**Problem details**
If a line in the records below contains the word "against", copy it out.

Data shown below:

Calculated properties

Compound; System; Theory; Remark; 0/-1 trap level above the GaN valence band edge [eV]
a Ga dangling bond (backed by three N) near the interface of SiO2 on the polar faces of GaN; 0.6 Å into the GaN from interface 1, the Ga face, (0001), of GaN against SiO2; DFT (r2SCAN); "one site in one model; one charge is only metastable; the same calculation in HSE06 failed its lab check on Si and SiC"; 2.90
Computed values

- Ag4SrAs2 in #166: GGA-PBE calculated E_gap 0.00 eV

Calculated properties

At the r2SCAN+rVV10 level, orthorhombic InLaSrS4 [Pnma, No. 62] shows an E_form of -1.89 eV per atom.

According to DFT (r2SCAN), NdPt3Be2 [Cmmm] has a cell volume per atom of 16.0 Å³/atom.

According to DFT (r2SCAN), CuBe3AlO5 [R3m] has an electronic dielectric permittivity εel (r2SCAN meta-GGA) of 4.19.

At the PBEsol against the same mixture relaxed again level, orthorhombic Re3CrN2 [Amm2, No. 38] (compare: mixture) shows a formation energy with respect to competing phases (PBEsol) of -22 meV atom⁻¹.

Calculated properties

CaBeSiO4 (P1) | a calculation of Eu²⁺'s light (r²SCAN+U ΔSCF and a learned potential's force constants) | Eu²⁺ emission bandwidth at 300 K: 320 meV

End of Data shown.

**Exercise response**
a Ga dangling bond (backed by three N) near the interface of SiO2 on the polar faces of GaN; 0.6 Å into the GaN from interface 1, the Ga face, (0001), of GaN against SiO2; DFT (r2SCAN); "one site in one model; one charge is only metastable; the same calculation in HSE06 failed its lab check on Si and SiC"; 2.90
At the PBEsol against the same mixture relaxed again level, orthorhombic Re3CrN2 [Amm2, No. 38] (compare: mixture) shows a formation energy with respect to competing phases (PBEsol) of -22 meV atom⁻¹.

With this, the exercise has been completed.